German finance minister Wolfgang Schaeuble believes banks are too
overloaded in the sovereign debt of their own countries.
Schaeuble also proposes such debt is not “risk free”.
Clearly Schaeuble is correct as proven by Greece and Cyprus. Differences
in bond yields also offer proof.
To mitigate risk, the Netherlands and Germany are pushing for rule
changes.. Would doing so create a different kind of risk?
European Union finance ministers split over whether to impose restrictions
on banks’ holdings of government bonds, as German Finance Minister Wolfgang
Schaeuble found scant support from skeptical colleagues for his push to
overhaul existing rules.
The Netherlands, which holds the EU’s rotating presidency, laid out five
options for tackling the risks posed by banks’ state-debt pile for the bloc’s
28 finance ministers to discuss in Amsterdam on Friday.
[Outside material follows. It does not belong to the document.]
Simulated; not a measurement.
{"formula": "Sc3Zr3FeTe2", "space_group": "P-62m", "property": "phonon-limited electrical resistivity", "method": {"name": "An attempt at harmonic phonons and their coupling to each spin's electrons by linear response in PBEsol, without spin–orbit coupling", "program": "dft", "known_error": "It leaves out magnons and disorder of the spins, and in our tests it gave 0.24 to 0.79 times the measured resistivities of seven magnets that are ordered at 300 K, and Fe's current a polarisation of 21%, against 77% measured in a film (arXiv:2412.20531)."}, "notes": ["It's in PBEsol since we don't run r²SCAN's linear response on magnets.", "The remaining notes are on the crystal's structure and ground state.", "A non-collinear magnetic order, of which none was calculated, may be lower.", "r²SCAN can give a metal moments that are too large, or that the real one lacks, and can choose the wrong order."], "caution": "The crystal's structure or ground state is in some doubt; see the notes after the results.", "structure": {"cell": {"a": 7.791, "c": 3.731}, "sites": [["Sc", "3f", 0.396, 0, 0], ["Zr", "3g", 0.7629, 0, 0.5], ["Fe", "1a", 0, 0, 0], ["Te", "2d", "1/3", "2/3", 0.5]], "relaxed_in": "r²SCAN", "starting_structure": "a calculated one from the Open Quantum Materials Database"}, "values": {"resistivity_300K_microohm_cm": null}, "ground_state": {"method": "r²SCAN", "program": "dft", "energy_above_hull_meV_per_atom": 35, "magnetic_order": "antiferromagnetic"}, "notes_on_the_results": {"notes": ["No value is given. PBEsol loses its moments, so the response would be of another state than the ground state's. Either state may be the real one.", "The remaining notes are on the crystal's structure and ground state.", "In its magnetic order, a distortion shifts atoms by up to 0.04 Å, which is averaged out in the structure that is given."]}, "run_times": {"this_property": ["PBEsol single point (36 atoms, 18 k-points, spin-polarised): 68 s on 4 vCPUs (Intel Xeon).", "PBEsol single point (36 atoms, 196 k-points, spin-polarised): 4.1 min on 16 vCPUs (Intel Xeon).", "PBEsol relaxation, 2 runs (36 atoms): 60 s (75 k-points, 6 steps) and 89 s (196 k-points, 3 steps) on 16 vCPUs (Intel Xeon).", "Together these used 1.8 vCPU-hours."]}}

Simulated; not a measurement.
{"formula": "Ba4Pd4In", "space_group": "P4_2/n", "property": "plasma frequency and Fermi velocity", "method": {"name": "r²SCAN", "program": "The DFT code and BoltzTraP2 26.3.1", "known_error": "In our tests on 28 metals, its plasma frequencies missed the measured ones by 13% in the median and were mostly too high, most of all in the magnets Fe and FeSn, at 1.7 and 2.6 times the measured."}, "notes": ["BoltzTraP2 interpolated the bands from 1051 irreducible k-points. The sums over the Fermi surface are at 300 K, without spin–orbit coupling. The plasma frequency is Drude's, unscreened. All electrons are taken to have one mean free path λ, which isn't calculated. Correlations that make electrons heavier are left out."], "values": {"plasma_frequency_eV": 2.04, "rms_fermi_velocity_1e5_m_per_s": 2.82, "resistivity_times_mean_free_path_1e-16_ohm_m2": 35.1, "lowest_plasma_frequency_eV": 1.92, "highest_plasma_frequency_eV": 2.09, "resistivity_times_mean_free_path_along_best_axis_1e-16_ohm_m2": 32.8, "resistivity_times_mean_free_path_along_worst_axis_1e-16_ohm_m2": 41.1}, "structure": {"origin_choice": 2, "cell": {"a": 9.412, "c": 6.322}, "sites": [["Ba", "8g", 0.0334, 0.6859, 0.1034], ["Pd", "8g", 0.0161, 0.3687, 0.4145], ["In", "2a", 0.25, 0.25, 0.25]], "relaxed_in": "r²SCAN", "starting_structure": "a calculated one from the Alexandria database"}, "ground_state": {"method": "r²SCAN", "program": "dft", "energy_above_hull_meV_per_atom": 89, "magnetic_order": "none"}, "notes_on_the_results": {"notes": ["The plasma frequency is 2.09 eV in the ab plane and 1.92 along c, with a root mean square of 2.04. On their own k-mesh, these sums have 0.62 states per eV and atom at the Fermi level.", "The resistivity times λ is 32.8 × 10⁻¹⁶ Ω m² in the ab plane and 41.1 along c, with a harmonic mean of 35.1."]}, "run_times": {"this_property": ["r²SCAN single point with band energies, 10 runs (18 atoms, 90 k-points): from 14 s (bands at 26 k-points) to 2.0 min (bands at 320 k-points) on 16 vCPUs (Intel Xeon), summing to 12 min.", "BoltzTraP2, band interpolation and Boltzmann transport, 5 runs (18 atoms): from 2 s (7 bands, 26 irreducible k-points) to 9 s (8 bands, 1,051 irreducible k-points) on 4 vCPUs, summing to 17 s.", "Together these used 3.2 vCPU-hours."]}}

Schaeuble backed the
Dutch initiative, while others, led by the Italian, Pier Carlo Padoan, warned
that changes could destabilize the financial system and said the issue
was too big for Europe to crack on its own.
The EU faces a tough political battle over changes to the regulatory
treatment of government bonds. The issue has become a focus of political
debate in recent months because of Germany’s insistence that the euro area
should reduce the risks banks are facing, including government debt on their
balance sheets, before creating a common deposit insurance system to round
out the so-called banking union.
Concentration Limits
The two main options on the table for dealing with sovereign bonds would
be to impose limits on the concentration of debt that banks can hold, or to
limit the current practice of treating many sovereign bonds as risk-free for
regulatory reporting.
Support for the German’s position was muted at best.
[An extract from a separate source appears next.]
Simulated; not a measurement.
{"formula": "CsCmGeS4", "space_group": "P2_12_12_1", "property": "magnetic ground state among collinear orders", "method": {"name": "r²SCAN+rVV10", "program": "dft", "known_error": "On compounds of Ce, Yb and the actinides in our tests, it told rightly whether a magnet has a net moment or is an antiferromagnet in 29 of 41, and gave moments to 30 of 43 that have no magnetic order."}, "notes": ["The moments are spins alone, and a site's is that within a sphere whose radius is about 0.4 of its atom's shortest bond.", "The values with spin–orbit coupling rest on a further run, with no atom moved and the spins started along c. All the others leave it out.", "Nearly all the compounds of Cm from which the hull is built are copies of like elements' compounds, so a missing competing phase is likelier than usual.", "The gap in r²SCAN+rVV10 is typically 20 to 30% too narrow, by our tests."], "caution": "Some of these results are doubtful; see the notes after them.", "values": {"magnetic_order": "antiferromagnetic", "kind_of_order_is_decided_in_this_method": true, "net_moment_μB_per_formula_unit": 0.0, "site_moments_μB": {"Cm": [6.73, -6.73]}, "with_spin_orbit": {"sizes_of_spin_moments_μB": {"Cm": 6.56}}, "without_it_on_the_same_k_points": {"sizes_of_spin_moments_μB": {"Cm": 6.73}}, "list_of_orders": [{"order": "spins opposed in all of the Cm–Cm pairs at 4.40 Å, none at 5.15 Å and half at 8.86 Å", "energy_meV_per_magnetic_atom": -2.8}, {"order": "the ground state's order (spins opposed in all of the Cm–Cm pairs at 4.40 Å, all at 5.15 Å and none at 8.86 Å)", "energy_meV_per_magnetic_atom": -2.7}, {"order": "spins opposed in all of the Cm–Cm pairs at 4.40 Å, all at 5.15 Å and all at 8.86 Å", "energy_meV_per_magnetic_atom": -2.7}, {"order": "spins opposed in all of the Cm–Cm pairs at 4.40 Å, all at 5.15 Å and half at 8.86 Å", "energy_meV_per_magnetic_atom": -2.6}, {"order": "parallel spins", "energy_meV_per_magnetic_atom": 0}]}, "structure": {"cell": {"a": 6.479, "b": 6.771, "c": 17.672}, "sites": [["Cs", "4a", 0.007, 0.0086, 0.0314], ["Cm", "4a", 0.2073, 0.0176, 0.773], ["Ge", "4a", 0.21, 0.5176, 0.1646], ["S", "4a", 0.0592, 0.0142, 0.4096], ["S", "4a", 0.061, 0.2441, 0.6447], ["S", "4a", 0.0995, 0.7528, 0.6525], ["S", "4a", 0.106, 0.5762, 0.2817]], "relaxed_in": "r²SCAN+rVV10", "starting_structure": "a guess, made by putting other elements into another crystal's structure, with its cell estimated from like compounds, by learned potentials and a fit to DFT's volumes"}, "ground_state": {"method": "r²SCAN+rVV10", "program": "dft", "energy_above_hull_meV_per_atom": 0}, "notes_on_the_results": {"notes": ["By their coarse meshes of k-points, the list's energies can be several meV off.", "Spins are opposed in all of the Cm–Cm pairs at 4.40 Å and in all at 5.15 Å. The spins form alternating (010) layers, 3.4 Å apart.", "This is the lowest state found from 15 collinear starts. The list's distances and energies, per Cm, are from rougher runs with fewer k-points, on the structure relaxed from parallel spins. With the full k-points, and relaxed only where that promised a gain, this state lies 2.7 meV per Cm below parallel spins. Relaxing this order promised next to no gain, so its structure is the one to which the parallel start relaxed. The order that is lowest in the list has no final run to set against this one, so the pattern of the opposed spins is in doubt. The list leaves out further states, from −1.5 up."]}}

“The most preferable option is the status quo,” Padoan said, because this
wouldn’t force banks to reshuffle their debt holdings, “creating the problem
of where this debt will end up. This would provoke a readjustment shock in
the market.”
‘Massive Sell-Off’
The conversation in Basel may not go smoothly, given the resistance to
change from countries outside Europe as well as in the EU.
“It is clear that zero risk weights for all sovereign risk aren’t
realistic,” Nobuyuki Hirano, president of Mitsubishi UFJ Financial Group
Inc., said earlier this month.
Stampede Risk
In Europe, the issue is particularly important in Italy, where domestic
state debt accounts for 10.5 percent of banks’ total assets, well above the
euro-area average of 4.2 percent, according to European Central Bank data. In
France and Germany, the figures are 2.3 percent and 3.2 percent,
respectively.
Maltese Finance Minister Edward Scicluna said more study was needed on the
potential impact of changing the rules on banks’ state-debt holdings before
action is taken.
“Divesting banks so quickly from this could create a stampede,” he said.
Despite the obvious fact zero-risk weights are ridiculous, doing anything
about the problem is an “issue too big for Europe to crack on its own”.